◆ **Page extract**
Superpatterns Pat Patterson on the Cloud, Identity and Single Malt Scotch

4May/1076

A Simple Block Driver for Linux Kernel 2.6.31

Programming Amazon Web Services

Linux Device Drivers, 3rd Edition

My current work involves writing my first Linux block device driver. Going to the web to find a sample, I discovered Jonathan Corbet's Simple Block Driver article with its associated block driver example code. It's a nice succinct implementation of a ramdisk - pretty much the simplest working block device. There's only one problem, though, the article was written in 2003, when kernel 2.6.0 was the new kid on the block. Trying to build it on openSUSE 11.2 with kernel 2.6.31 just produced a slew of compile errors. A bit of research revealed that there were major changes to the kernel block device interface in 2.6.31, so I would have to port the example to get it working.

About a day and a half of poring through the kernel source and the excellent LDD3 (hardcopy) later, I had a running simple block driver for kernel 2.6.31. I've also tested it successfully on SUSE 11 SP1 Beta, which uses kernel 2.6.32. Here's the code, followed by instructions for getting it working.

sbd.c

/*
 * A sample, extra-simple block driver. Updated for kernel 2.6.31.
 *
 * (C) 2003 Eklektix, Inc.
 * (C) 2010 Pat Patterson <pat at superpat dot com>
 * Redistributable under the terms of the GNU GPL.
 */

#include <linux/module.h>
#include <linux/moduleparam.h>
#include <linux/init.h>

#include <linux/kernel.h> /* printk() */
#include <linux/fs.h>     /* everything... */
#include <linux/errno.h>  /* error codes */
#include <linux/types.h>  /* size_t */
#include <linux/vmalloc.h>
#include <linux/genhd.h>
#include <linux/blkdev.h>
#include <linux/hdreg.h>

MODULE_LICENSE("Dual BSD/GPL");
static char *Version = "1.4";

static int major_num = 0;
module_param(major_num, int, 0);
static int logical_block_size = 512;
module_param(logical_block_size, int, 0);
static int nsectors = 1024; /* How big the drive is */
module_param(nsectors, int, 0);

/*
 * We can tweak our hardware sector size, but the kernel talks to us
 * in terms of small sectors, always.

◆ **What this task involves**
Using the page about the simple block driver for Linux, answer these short questions:
1. Which openSUSE version was used when the attempt to build the 2003 example gave compile errors?
2. Which kernel does SUSE 11 SP1 Beta use?
3. What value is logical_block_size set to in the code?

◆ **Data under study**
AuPb2–β-Ga2O3 (001) interface
functional: ML-r2SCAN meta-GGA
specific interfacial energy: 1.28 J/m^2

Zr3Si2–AlGaAs2 (110) interface
functional: ML-r2SCAN meta-GGA
specific interfacial energy: 0.58 J/m^2

Lu5Si3–Si (100) interface, with segregated Zr
functional: ML-r2SCAN meta-GGA
specific interfacial energy: 0.65 J/m^2

InBi on β-Ga2O3(100)
functional: ML-r2SCAN meta-GGA
specific interfacial energy: 0.93 J/m^2

MgPd–ZnS (001) interface
functional: ML-r2SCAN meta-GGA
specific interfacial energy: 0.29 J/m^2

TiCu on In2AsP(110)
functional: ML-r2SCAN meta-GGA
specific interfacial energy: -0.45 J/m^2

Pd5In3–AlGaN2 (0001) interface
functional: ML-r2SCAN meta-GGA
specific interfacial energy: 1.66 J/m^2

ScCu–AlAs (001) interface
functional: ML-r2SCAN meta-GGA
specific interfacial energy: -0.41 J/m^2

MgPd on GaSb(110)
functional: ML-r2SCAN meta-GGA
specific interfacial energy: 0.44 J/m^2

Ti2Ga–Ge (111) interface
functional: ML-r2SCAN meta-GGA
specific interfacial energy: 0.38 J/m^2

CaSi–BP (001) interface
functional: ML-r2SCAN meta-GGA
specific interfacial energy: 0.26 J/m^2

TiPt8 on InGaAs2(001)
functional: ML-r2SCAN meta-GGA
specific interfacial energy: 0.32 J/m^2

◆ **Result of the exercise**
1. openSUSE 11.2
2. Kernel 2.6.32
3. 512